7. We are called to show deep sorrow for our sins through the three pillars of religion: almsgiving, prayer and fasting. But these acts in themselves are not enough, the right attitudes are very important. The implication is that, we may give, pray and fast and still be wrong. In the book of Samuel, Saul thought it was enough to offer a burnt offering to the Lord as a bribe, without doing what he was commanded. But the word of the Lord through prophet Samuel came hard on him that no amount of sacrifice is pleasing to God in disobedience. Nigerians must learn the clear and unambiguous command: “Obedience is better than sacrifice and listening than the fat of bulls” (1 Sam. 5:22). The right attitude and a sincere heart is very important.
8. Isaiah 58:3-7 wonders why God does not pay attention to some fasting. Verse 5 asks: Is this the type of fasting that I desire? Pope St. Leo the great explains a deeper meaning of fasting when he says, “Fasting is not simply a reduction in our food, but the elimination of our evil habits.” In other words, fasting is about detaching ourselves from some worldly pleasures, activities and exercises in order to focus more on our relationship with God and on charitable deeds.
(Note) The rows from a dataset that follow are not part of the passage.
| crystal | functional | remark | ΔE_f [eV/atom] |
|---|---|---|---|
| a-SiBN:H (38 at.% Si, 8 at.% B, 17 at.% N and 37 at.% H, 2.102 g/cm3) | ML-r²SCAN+rVV10 | a learned potential made the glass | -0.2 |
| amorphous Te74Sb19Al7 oxide | ML-r²SCAN+rVV10 | a learned potential made the glass | -1.3 |
| amorphous Ni59La27Ba14 oxide | ML-r²SCAN+rVV10 | a learned potential made the glass | -2.4 |
| a-Hf–La–Al–O–N (21.3 at.% Hf, 10.8 at.% La, 5.2 at.% Al, 54.5 at.% O and 8.1 at.% N) | ML-r²SCAN+rVV10 | a learned potential made the glass | -3.4 |
| a-SbTeSeS (atomic ratio Sb:Te:Se:S = 28:15:35:22) | ML-r²SCAN+rVV10 | a learned potential made the glass | -0.1 |
| amorphous Zr56Al38Si6 | ML-r²SCAN | a learned potential made the glass | -0.3 |
| a-La–Hf–Zr–Si–O (13.5 at.% La, 11 at.% Hf, 5.3 at.% Zr, 5.7 at.% Si and 64.4 at.% O) | ML-r²SCAN+rVV10 | a learned potential made the glass | -3.6 |
| amorphous La33Al31Ti20Zr16 oxide | ML-r²SCAN+rVV10 | a learned potential made the glass | -3.5 |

Estimates, from a fitted model

Columns: ML-estimated θ_D [K]; ML-estimated ΔH_f [eV/atom]
NiMnVSi = 432, -0.43
Er2Zr2O7 = 515, -3.84
Ba3Mg6BeSiP8 = 365, -0.94
GeBi4O7 = 256, -1.36
W0.01Mo0.99Se2 = 251, -0.80
MnClPd2 (space group #225) = 231, -0.65
BaCd0.96Mg0.04Ge (space group #194) = 211, -0.51
BaAg2SnS2O2 = 212, -1.28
Within ML-DFT (r2SCAN), Pb4Ir2As2O13(100) surface (space group C222_1) is found to have an ionization energy of 5.1 eV.
NiSi on α-Ga2O3(0001) was studied in ML-DFT (r2SCAN), where its interface energy equals -0.4 J/m².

Approximate values from a learned model for real and hypothetical materials (not simulated directly):

compound, space group, system, method, remark, result
TiSn7O16, "Cmmm, no. 65", -, ML-r²SCAN, -, G 102 GPa
C14H16MnN2O6, "P21/c, no. 14", -, ML-r2SCAN+rVV10, -, effective mass of electrons 6.5 mₑ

9. The ashes are signs of humility because they are derived from a complete, total burning of an object or a substance. If we all burn our personal desires and enthrone values and the common good instead, there is hope for Nigeria. All acts must come from a sincere humble and contrite heart.
10. Finally, very well indeed, this Lenten season, “Now, now, is the favourable time, now is the day of salvation” (2 Cor 6:2). The words of the Apostle Paul sound a note of urgency of the Lenten season. It is an urgency for NIGERIANS. It does not permit any kind of delay, neutrality or procrastination. The term “now” is repeated and cannot be missed, it is offered to us as a unique opportunity to save ourselves, save our faith and save Nigeria from evil.
11. With this spirit we begin the “acceptable time” of Lent, as St. Paul reminds us, to allow ourselves to be reconciled with God in Christ Jesus. May the Virgin Mary, the Queen of Nigeria intercede for us in this time. May God grant us a new heart and a new Nigeria. Amen.